Legislation intended to remove homeowner’s worries about chancel repair liability may be having the opposite effect. Faced with the possibility of losing grants from sources such as English Heritage, it seems that churches across the country are now busy checking if local properties are subject to this arcane liability and asking the land registry to register notices against affected homes.
Homeowner’s receiving notices from the land registry are rightly upset and concerned as to what action they should take. If you don’t think this is very important, think again – in the case mentioned below the homeowners received a demand for over £95, 000, which had to be paid in the end. So if you receive such a notice, don’t take it out on your local vicar but contact your Conveyancing Solicitor straight away.
Conveyancing Solicitors had for years found that it was difficult to know if a property was affected by a potential liability to contribute to repair costs for their local church. Nothing needed to be registered at the land registry. The only way to find out for certain would have been to research back through ancient title deeds which had often been lost or destroyed.
As has been discussed elsewhere on this website, such liabilities were generally thought by Conveyancing Solicitors to have become obsolete with the passage of time.
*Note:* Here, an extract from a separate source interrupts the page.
First-principles data

In the lab, BaHI (P4/nmm) shows a volume of 30.56 Å³/atom (diffraction). At the PET-OMAD-S (machine-learned potential) level, BaHI (space group No. 129) shows a volume of 27.6 Å³/atom.
According to PBEsol, Sn2GeSi (space group P-4m2) (+1% uniaxial strain along [001]) has a volume of 27.8 Å³/atom.
At the LDA level, antiperovskite Sr3NSb (space group No. 221) (+2.4% (111) biaxial strain) shows a volume of 27.2 Å³/atom.
As measured, FeSe2 (Pnnm) has a volume of 16.61 Å³/atom (diffraction). At the PET-OMAD-S (machine-learned potential) level, pyrite-type FeSe2 shows a volume of 15.3 Å³/atom.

But in 2003 the courts confirmed in the Aston Cantlow [*] case that some homeowners could still be forced to contribute to the cost of repairing the local church.
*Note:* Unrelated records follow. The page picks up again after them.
DFT results

Crystal	Space group	Case	Theory	Remark	Result	measured
tetragonal TlSe (101) surface	-	8.1 Å thick layer	r2SCAN	-	specific surface energy 0.37 J/m^2	-
In2SeS	R3m	sheet, 1 layer	r²SCAN+D3(BJ)	-	energy of cleavage 0.26 J/m^2	-
GaInB2N4	Pm, #6	-	PBE	doubtful	hole effective mass mh* harmonically averaged over directions 0.693 m_e	-
Sn4Cu	Ccce, #68	-	WC	-	E_form 0.01 eV atom⁻¹	-
B2 CuSc	Pm-3m, #221	-	SevenNet-l3i5 (machine-learned potential)	-	V/N 17.3 Å^3/atom	volume = 17.26 Å³/atom (diffraction)
Pd	Fm-3m	neutral Pd interstitial, 27-atom cell, from the pure elements	PBEsol	doubtful	ΔEf 6.64 eV	-
AuNaTe	P6_3/mmc, #194	iodine-on-tellurium substitution, sublattice concentration 1/8	MACE-MPA-0 (machine-learned potential)	-	substitutional energy -0.03 eV	-
cubic ZrC (110) surface	-	5.0 Å thick layer	optB86b-vdW	-	electronic DOS in a window of about ±0.2 eV centered on the Fermi energy 0.535 states/eV per atom	-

Following an outcry over the courts’ decision, parliament decided to remedy the situation. But rather than just abolish this relic of ancient law outright, it gave churches until 12 October 2013 to register notices against the registered titles of affected properties or otherwise the right would be lost.
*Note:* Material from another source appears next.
DFT results

Task: estimate the AM05 result for ordered Sr0.5Ca0.5PdAg in #44 (remark: doubtful: it includes the strain energy of another functional's geometry).
Answer: energy of mixing ΔE_mix (reference states: CaPdAg and SrPdAg, both in space group Imma) 4.001 meV atom⁻¹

DFT-PBEsol predicts that TiWN2 (P-6m2) (on the lattice of HfWN2) has a mean distance to the nearest neighbour of 2.201 Å and a mean distance from the Ti site to its 6 nearest neighbours of 2.295 Å.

According to a report in the Daily Telegraph http://www.telegraph.co.uk/property/propertynews/9438425/Thousands-of-families-could-be-caught-by-church-repair-bills-as-archaic-rights-revived.html the Charity Commission has warned that they if churches fail to act, individual members of Church Councils could be liable for the repairs or even found in breach of their legal duties as trustees. English Heritage has also apparently stated that it would not give repair grants to historic churches if they failed to collect money from homeowners who were liable to contribute.
Up until now it has been assumed thought that many churches would not take any positive action to investigate whether they had any such rights. Even if they did, vicars would be unwilling to provoke hostility from local homeowners by applying for registration. But apparently they are now being forced to take action before the deadline expires next year.
So it looks as if something that many thought would quietly die away except in a very few cases will now become a serious problem for those property owners who find that their homes are saddled with this ancient liability.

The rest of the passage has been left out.